Decentralized Exchanges (DEXs) can be considered as an alternative that is in collaboration with modern decentralized finance (DeFi). They allow direct trade of digital assets between the users using automated smart contracts. DEX protocols make use of smart contracts for the transactions to conclude automatically as long as the required conditions are completely satisfied. Every automated transaction will be stored on the blockchain. The user experience and the interface are similar to CEXs, but there are many differences between both. DEXs do not have custody power over digital assets and the private keys of the assets in the digital wallets are maintained by the user. DEXs do not feature fiat settlement; their operations are limited to the trading of digital asset pairs. However, if the buyer and seller get matched, a wide array of digital assets are allowed to be traded using DEXs even without high trade volumes. Mostly, DEXs are developed on the Ethereum blockchain. Users will be paying a transaction fee instead of brokerage fees charged by the exchanges. This fee is calculated according to the computational power needed to carry out the transaction. However, the regulations that come for DEXs are still unclear as they are still under evolution. But some regulations of CEXs apply to DExs too.

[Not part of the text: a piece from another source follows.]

Within ML-DFT-HSE06, a cerium-for-indium substitution in monoclinic InVO4 (indium vanadate) (P2/c, monoclinic) (remark: further charges may be stable) is found to have a (0/+) CTL above the VBM of 2.1 eV. Within ML-r2SCAN+rVV10, the (010) surface of Ag2CdSiS4 (P21/m) is found to have a valence band maximum below the vacuum level of 5.9 eV. Within ML-DFT-r2SCAN, Mg3Pt on an a-HfO2 substrate (remark: a learned potential made the glass) is found to have an unrelaxed Wad of 2.0 J m-2. S-Ge-Sb glass (23 at.% Ge and 8 at.% Sb, balance S) was studied in ML-r2SCAN+D3 (remark: a learned potential made the glass), where its formation energy per atom (ΔEf) equals -0.2 eV atom⁻¹. R-3m RbTbSe2(0001) on F-43m Li2AgSb(100) was studied in ML-r2SCAN+rVV10 (remark: this method failed a lab check), where its interface separation energy equals 0.4 J m-2. orthorhombic Al3 S1 Sb3 Zn1 (Pmn21, orthorhombic) was studied in ML-HSEsol (remark: without LO-TO splitting), where its top zone-centre optical mode equals 414 cm⁻¹. Y6FeSi2Se14 (P3) was studied in ML-r2SCAN and HSE06, where its high-frequency relative permittivity equals 7.0. monoclinic titanium iridium oxide TiIr2O6 (P21/c, monoclinic) was studied in ML-DFT-r2SCAN, where its K0 equals 254 GPa. Mn in Rh at 400 K was studied in ML-DFT-r2SCAN, where its free energy of grain boundary segregation equals -0.1 eV. Pm-3m VIr3(100) on P63/m Si3N4(10-10) was studied in ML-r2SCAN+rVV10 (remark: this method failed a lab check), where its interface separation energy equals 3.5 J m-2. P42/mnm TaO2(100) on P-3m1 Hf2N2S(0001), fit 2 was studied in ML-r2SCAN+rVV10 with HSE06 band edges (remark: this method failed a lab check), where its n-SBH equals -0.1 eV. triclinic Li1 O7 Rb1 S2 (P-1, triclinic) was studied in ML-DFT-r2SCAN, where its ion-clamped dielectric constant (r²SCAN) equals 2.2. Within ML-DFT-r2SCAN, Sr and Hf on each other's sites in SrHf(BO3)2 (R-3) (charge: 0) is found to have a formation energy of a pair of neighbouring anti-site defects of 3.3 eV. orthorhombic intermetallic CaCo2Ga3 (Cmcm, orthorhombic) was studied in ML-DFT-r2SCAN, where its bare plasma frequency ωpl equals 2.3 eV. Within ML-DFT-r2SCAN, Zr2FeNi3TeW2 (P4/n) is found to have a formation energy from the elements of -0.2 eV atom⁻¹. AlSb2O6 (P42/mnm) was studied in ML-DFT-r2SCAN, where its bulk resistivity at room temperature equals 30 uOhm cm.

CEXs are the dominating entities in the digital asset trading market currently. But, DEXs are showing rapid growth and play a vital role in the rapidly flourishing sectors in the blockchain as well as the financial technology ecosystem. Several CEXs have adopted DeFi initiatives and functionalities to provide a better user experience. They are executing and adopting functionalities like blockchain relayers or wallets that can communicate with CEXs. As the regulatory environment is continuously evolving, entities that are planning to function in the ecosystem must be aware of the major regulatory operators and should build their initiative following them.